Monday, May 18, 2015

Help! - Keanu Gomez

As an AP English class, your class turned out to be way different than what I expected. I envisioned your class to be spent memorizing and learning the technical terms associated with the rhetoric of English. However, it’s kind of funny because my Latin teacher taught me more technical terms and actual English content than you did. Every day he elaborates on the presence and usage of terms like: metonymy, synecdoche, asyndeton, hysteron-proteron, etc. as we analyze the Aeneid. But your class really proves that success is possible on the AP exam without knowing this intellectual-sounding verbiage. Being a student who never really struggled with writing before but was never really amazing at it, the timed nature of the writing proved to be a challenge for me. Since your class was built around the AP exam itself, I thought that your methods along with the countless number of practice we did was very good preparation for the test.

With that said, even after spending a lot of time learning how to write “organically”, I still found it difficult to use this approach to the analysis essay. I thought this approach was more accessible depending on the prompt and the piece to be analyzed. I found it challenging to use the “organic” approach to every analysis essay. However, after reading so many of the standard five-paragraph essays, I really liked the “organic” style and I thought that it inevitably made the writing more engaging, thus leading to a higher score. So, I think you should definitely introduce this approach sooner and should spend more time getting your students accustomed to using it. Try to maybe go through an analysis essay together with the class and write a live class essay to more effectively teach them how to write in this style. I think that nurturing the “organic” approach will yield better results on the analysis essay than the tedious Socratic seminars. 

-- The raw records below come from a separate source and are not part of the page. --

Output of a DFT surrogate for possibly hypothetical materials

[ML-r2SCAN+rVV10] glassy Si0.319C0.681:H (6 at.% H, mass density 2.242 g cm⁻³) (remark: a learned potential made the glass): formation energy E_f = 0.46 eV per atom
[ML-r2SCAN with HSE06's shift] amorphous Ge18As7Se75 (remark: a learned potential made the glass; this method failed a lab check): estimated Tauc optical gap = 1.74 eV
[ML-DFT-r2SCAN] triclinic Mg2TiNbO5N(1-21) surface (space group P-1): surface energy σ = 1.14 J/m2
[ML-r2SCAN+rVV10] cubic CsCu3Te3(111) surface (space group Pm-3n): workfunction = 4.30 eV
[ML-r2SCAN+rVV10] orthorhombic copper germanium sulphide(100) surface (space group Cmc2_1): ionization potential (IP) = 5.13 eV
[ML-DFT-r2SCAN] tetragonal Mn4Pd2PtRh (space group P-4m2): bulk modulus B0 = 158 GPa
[ML-r2SCAN+rVV10] monoclinic Rb4Ho3ErCd4Te12 (space group P2_1): isotope-pure κph at T = 300 K, averaged over directions (BTE, r2SCAN) = 0.59 W/m·K
[ML-r2SCAN with HSE06's shift] glassy Te-Sb-Se (16 at.% Sb and 7 at.% Se, balance Te) (remark: a learned potential made the glass; this method failed a lab check): estimated Tauc optical gap = 0.51 eV
[ML-r2SCAN+rVV10] monoclinic HfNbSe4 (space group P2/m): formation energy per atom = -1.22 eV per atom
[ML-r2SCAN+rVV10 on a learned potential's paths] CsGaTe2 (space group P63/mmc), Te migration by the vacancy mechanism, charge: -2, path: the easiest: E_mig = 0.58 eV
[ML-DFT-r2SCAN] tetragonal Ti8Co3Au (space group P4/mmm): shear modulus = 74 GPa
[an ML model of the study of a defect (r2SCAN, against HSE06's band edges)] Zn2SnSiN4 (space group Pmn21), Ni on Sn's site (remark: further charges may be stable): defect formation energy for a midgap Fermi level, minimized over the allowed atomic chemical potentials = 3.04 eV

Predictions of a model fitted to DFT for known or invented materials:

* ordered Sr₀.₈Ca₀.₂O (space group P2/m), (001)-oriented surface, from the bulk band edges: ML-r²SCAN IP 3.88 eV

Neural-network predictions for real and hypothetical materials (not first-principles results)

ML-r²SCAN+rVV10 run on film of cubic SrF2(111) on cubic ZnS(100) (remark: this method failed a lab check) finished: work of separation = 0.57 J m⁻²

Output of a DFT surrogate for known or invented materials (not simulated directly):

[ML-r²SCANh] InTh3N5 (P4/ncc): optical permittivity ε_opt = 7.37
[ML-hybrid DFT (HSE06)] Ba3Li6Cr4O14 (P-1): optical permittivity ε_opt = 3.85
[ML-hybrid DFT (HSE06)] Cu3GeAs2O8 (Cccm): optical permittivity ε_opt = 3.84
[ML-DFT (r2SCAN)] Sr4SnGeTe8 (Fddd): ion-clamped dielectric constant (r²SCAN) = 8.1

Properties predicted by machine learning for known or invented materials (not first-principles results)

We ran an ML model of a learned potential on a-SiO$_2$–Al$_2$O$_3$–TiO$_2$ (80.2 mol% SiO$_2$, 13 mol% Al$_2$O$_3$, 6.8 mol% TiO$_2$) and found that its ρ is 2.3 g/cm^3.

When a-Si$_{0.68}$Sc$_{0.15}$Al$_{0.13}$La$_{0.04}$O$_{1.1}$N$_{0.49}$ is calculated with an ML model of a learned potential, the ρ is 3.0 g/cm^3.

We ran an ML model of a learned potential on a-SiO$_2$–Al$_2$O$_3$–TiO$_2$ (78.2 mol% SiO$_2$, 14.9 mol% Al$_2$O$_3$, 6.9 mol% TiO$_2$) and found that its ρ is 2.3 g/cm^3.

When a-Si$_{0.66}$Nb$_{0.23}$Y$_{0.11}$O$_{1.5}$N$_{0.37}$ is calculated with an ML model of a learned potential, the ρ is 3.3 g/cm^3.

We ran an ML model of a learned potential on a-Si$_{0.67}$Y$_{0.33}$O$_{1.65}$N$_{0.12}$ and found that its ρ is 3.3 g/cm^3.

We ran an ML model of a learned potential on a-Si$_{0.54}$Sr$_{0.38}$Y$_{0.08}$O$_{1.13}$N$_{0.3}$ and found that its ρ is 3.6 g/cm^3.

When a-MgO–SiO$_2$–Ta$_2$O$_5$ (51.6 mol% MgO, 43.2 mol% SiO$_2$, 5.3 mol% Ta$_2$O$_5$) is calculated with an ML model of a learned potential, the ρ is 3.4 g/cm^3.

When a-Ga$_{21}$Te$_{47}$S$_{32}$ (at.%) is calculated with an ML model of a learned potential, the ρ is 4.7 g/cm^3.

Yes, like most other students, I will now also talk about the finals. First of all, you making the finals a project instead of a written exam gave me very mixed emotions. In some ways, I appreciated the fact that the finals were indeed more “artistically” engaging, but they were nevertheless still stressful, and in some moments they produced more stress than a written exam. Personally, I thought the speech project was a great experience. It may be weird to say, but I kind of “liked” writing my speech in that it was not that difficult to share my thoughts on a topic I chose. Although the actual speech delivery was indeed nerve-wracking, it proved to be a valuable experience. On the other hand, I really dislike the 2nd semester final. I think that it requires too much prior video production experience/knowledge that most students don’t (or don’t need to) have. I guess that it will also be a nice experience, but as of now it is generating too much stress that I don’t need after just taking a bunch of AP exams and preparing for finals.